This week we were at the Xilinx Developer Forum where one of the keynote surprises as an AMD EPYC powered server that allegedly set an AI inferencing record. Since this is STH, we tracked down the server and want to show what the AMD EPYC-based Xilinx Alveo BOXX is made of. It turns out that the physical server was quite unique in its design and implementation.
Introducing the AMD EPYC and Xilinx Alveo BOXX
On stage, AMD’s CTO Mark Papermaster stood alongside Xilinx CEO Victor Peng and discussed their shared belief that we need a faster interconnect called CCIX. Although the companies did not make an announcement on specific products, we could see future AMD EPYC designs and Xilinx FPGAs mated via CCIX.
Xilinx and AMD talking the CCIX future and announcing an AMD EPYC + Xilinx Alveo FPGA box @XilinxInc @AMDServer @AMD #XDF2018 pic.twitter.com/B4SzV6A1J5
— STH (@ServeTheHome) October 2, 2018
Shown off during this keynote segment was a server with eight Xilinx Alveo FPGAs. The Xilinx Alveo is a 16nm Xilinx UltraScale+ FPGA on PCIe solution announced at XDF 2018. Xilinx has heard that it needs to move its ecosystem to be easier to work with. Instead of providing chips for others to integrate into PCIe products, Xilinx is moving that direction with Alveo.

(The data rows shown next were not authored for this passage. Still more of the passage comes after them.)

DFT results

Calculations on tetragonal HfTi5W2Zn4 (I4/mmm) with PET-OMat-S (machine-learned potential) yield an arithmetic mean of the Voigt and Reuss shear moduli of 50.33 GPa, a VRH Young's modulus of 133.1 GPa, a stiffness matrix element C11 of 224.8 GPa, a stiffness matrix element C12 of 66.46 GPa, a stiffness matrix element C13 of 97.45 GPa and a stiffness matrix element C33 of 155.2 GPa.

Calculations on tetragonal copper aluminum diselenide (P4_2/m) with DD-r2SCANH yield a computed band gap Eg of 4.2 eV. In the lab, CuAlSe2 (I-42d) shows a band gap of 2.61 eV (diffuse reflectance).

Calculations on orthorhombic Y2S2BrI (Pmm2) with LDA yield a computed smallest direct gap of 2.361 eV.

With TPSSh, we obtain for monoclinic InGaSTe2 (Cc) a computed smallest direct gap of 2.021 eV.

Calculations on orthorhombic TaVIr2O8 (Immm) (biaxially strained by +1% in the (001) plane) with HISS yield a density of states within about 0.4 eV of the Fermi energy of 0.101 states/eV per atom, a maximum local spin moment of 1.029 μ_B, a strain energy per atom of 5.119 meV per atom and a ⟨σ∥⟩ (tension positive) of 7.550 GPa.

Calculations on tetragonal K2CdSnS4 (I-42m) (at 3 GPa) with PBEsol yield a computed smallest direct gap of 2.250 eV.

Calculations on triclinic LuMoO4Br (P-1) with HSE06 yield a cell volume per atom of 17 Å³ per atom.

Calculations on Cd2SnPbSb4 (I-4) with HSE06 yield an energy of mixing ΔE_mix (reference states: CdSnSb2 and CdPbSb2, both in space group I-42d) of 0.197 meV per atom.

With N12, we obtain for tetragonal EuPdGe3 (I4mm) (remark: doubtful) a density of states within about 0.2 eV of the Fermi energy of 0.486 states/eV per atom and a spin polarisation near the Fermi level of 28.04 %.

With r2SCAN+rVV10, we obtain for gamma-cesium lead iodide (Pnma) (-1.6% axial strain in the [100] direction) a cell volume per atom of 44 Å³ per atom. When unstrained CsPbI3 (Pnma) is measured, the volume is 44.39 Å³/atom (293 K, diffraction).

Calculations on CdZn3SeTe3 (Amm2) (+1% biaxial strain in the (010) plane) with LDA yield a strain energy per atom of 1.674 meV per atom and a ⟨σ∥⟩ (tension positive) of 0.981 GPa.

Calculations on cubic Ba2GaTaO6 (Fm-3m) with r2SCAN+D3(BJ)-ATM (remark: doubtful) yield an orientationally averaged effective hole mass (harmonic average) of 1.308 m₀.

With r2SCAN, we obtain for Lu2SbO2 (I4/mmm) (on the lattice of La2SbO2) a ρλ along the c-axis of 28690 10⁻¹⁶ Ω m².

Calculations on cubic Ti6In2N (Fm-3m) with rev-vdW-DF2 yield a cell volume per atom of 16 Å³ per atom.

With LDA, we obtain for cubic HgGa7 (Fm-3m) a density of states within about 0.2 eV of the Fermi energy of 0.381 states/eV per atom.

With r2SCAN, we obtain for monoclinic tungsten diphosphide a calculated density of 9.252 g/cc, a ⟨dNN⟩ of 2.384 Å, a unit cell dimension a of 8.481 Å, a b of 3.192 Å, a lattice parameter c of 7.472 Å and a lattice angle β of the conventional cell of 119.3 deg. As measured, WP2 (C2/m) has a density of 9.3 g/cm³ (α) and a = 8.49, b = 3.162, c = 7.456 Å (alpha, monoclinic OsGe2-type, single crystal, single-crystal X-ray diffraction, on the paper's own axes).

With r2SCAN, we obtain for rhombohedral ordered Ge0.5Si0.5C (R3m) (shear strain of +3.6% between the [1-100] and [0001] directions) a strain energy per atom of 5.570 meV per atom and a shearing stress of 4.239 GPa.

Calculations on tetragonal In2ScTi5Ag4 (I4/mmm) with SevenNet-0 (machine-learned potential) yield an E_form of -0.1 eV atom⁻¹.

With SevenNet-l3i5+D3(BJ) (machine-learned potential), we obtain for monoclinic KSnFI2 (P2_1/m) ((001)-plane biaxial strain: +3%, cell clamped out of plane) (remark: doubtful: it relaxed to a cell whose proportions differ from the given one's by over 8%; without LO-TO splitting) a highest phonon wavenumber at q = 0 (without LO–TO splitting) of 329 cm-1.

Calculations on orthorhombic Hf2PtAu (Cmmm) with revTPSS (remark: doubtful: it includes the strain energy of another functional's geometry) yield an E_form of -0.7 eV atom⁻¹.

With r2SCAN, we obtain for Ba2HfO4 (I4/mmm) (remark: doubtful: two programs disagree under PBEsol) a unit cell dimension a of 4.153 Å.

With r2SCAN+rVV10, we obtain for orthorhombic Ga3AlAs2Bi2 (Cmm2) a density of states within about 0.2 eV of the Fermi energy of 0.016 states/eV per atom.

Calculations on trigonal Ti5MoC3N3 (P3m1) with HISS yield a density of states within about 0.4 eV of the Fermi energy of 0.240 states/eV per atom.

With MS1, we obtain for tetragonal NiRh2Ga3 (P4/mmm) an E_form of -0.6 eV atom⁻¹.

At STH, we review a lot of servers, but something about this particular machine looked a bit different. The two groups of four PCIe cards are at different chassis elevations. The storage array looks paltry compared to what we have seen in other solutions. Something was different. After the show, we found the server tucked neatly in a corner with lots of people looking at it.
A Look at the AMD EPYC and Xilinx Alveo BOXX
Here is the glamor shot with eight Xilinx Alveo FPGA cards present.
Here is a cool fact for the STH networking crowd. Each of these Xilinx Alveo cards has dual QSFP28 100GbE ports onboard. That means that there are a total of 1.6Tbps of networking bandwidth available in this server, just from the FPGAs. You can also see four 16GB DDR4-2400 DIMMs sticking out from the metal shroud.
Each set of four Alveo cards is set on its own PCB. These are not leveraging the high amounts of AMD EPYC PCIe lanes. Instead, each PCB was connected back to the main server via a PCIe 3.0 x16 ribbon cable.
For a brief moment, I thought about removing the Alveo cards to see if the system was using PCIe switches or was bifurcating the AMD EPYC PCIe 3.0 x16 slot into a 4×4 configuration. Without a screwdriver, and being watched over by someone who looked at me like, you are not taking this apart, we are going to leave that one for another day.
The AMD EPYC motherboard was a Supermicro H11DSi-NT. You can read our Supermicro H11DSi-NT Dual AMD EPYC Motherboard Review for more information on the platform. We noticed the NVMe storage was Samsung 970 Pro M.2 NVMe based. We usually recommend not using Samsung consumer drives in Supermicro servers. Each AMD EPYC CPU slot was flanked by four DIMMs instead of the full eight possible. If you configure a server, this is really a minimum configuration we would recommend with Naples as you can read about in our piece: AMD EPYC Naples Memory Population Performance Impact.
The motherboard also faced the opposite direction we would have expected. Since the motherboard faces with its “rear” I/O facing the middle of the chassis, wires are run from the internal network ports to external headers. Likewise, other I/O is cabled to the chassis exterior.
The system itself seems to be a BOXX GX8-M rackmount server shown off at SC17.
BOXX GX8-M Rackmount Server with 8 #RadeonInstinct MI25 Accelerators at #SC17. pic.twitter.com/xPFfJXxAo0
— Radeon Instinct (@RadeonInstinct) November 14, 2017
At SC17 the BOXX GX8-M was shown off with the AMD MI25 and announced here.
Final Words
This was a really fun box to see. Normally these on-stage demo boxes are ordinary eight, ten, or sixteen PCIe GPU affairs. Instead, we saw a bespoke server from BOXX that was designed to primarily use the 1.6Tbps of network bandwidth available from the Xilinx Alveo FPGA accelerator cards themselves rather than host CPUs, memory and networking.
This demo has broader implications. With the new Arm Cortex cores and the ACAP design, we know that Xilinx is positioning its next generation as a solution that may not need a traditional host computer.
Really interesting stuff, especially the last paragraph. Out of curiosity, why the gimping of the PCIe bandwidth to the slots? Is it expected that the data coming across the massive network bandwidth will be handled on the FPGAs, and never need to make it to the host CPU?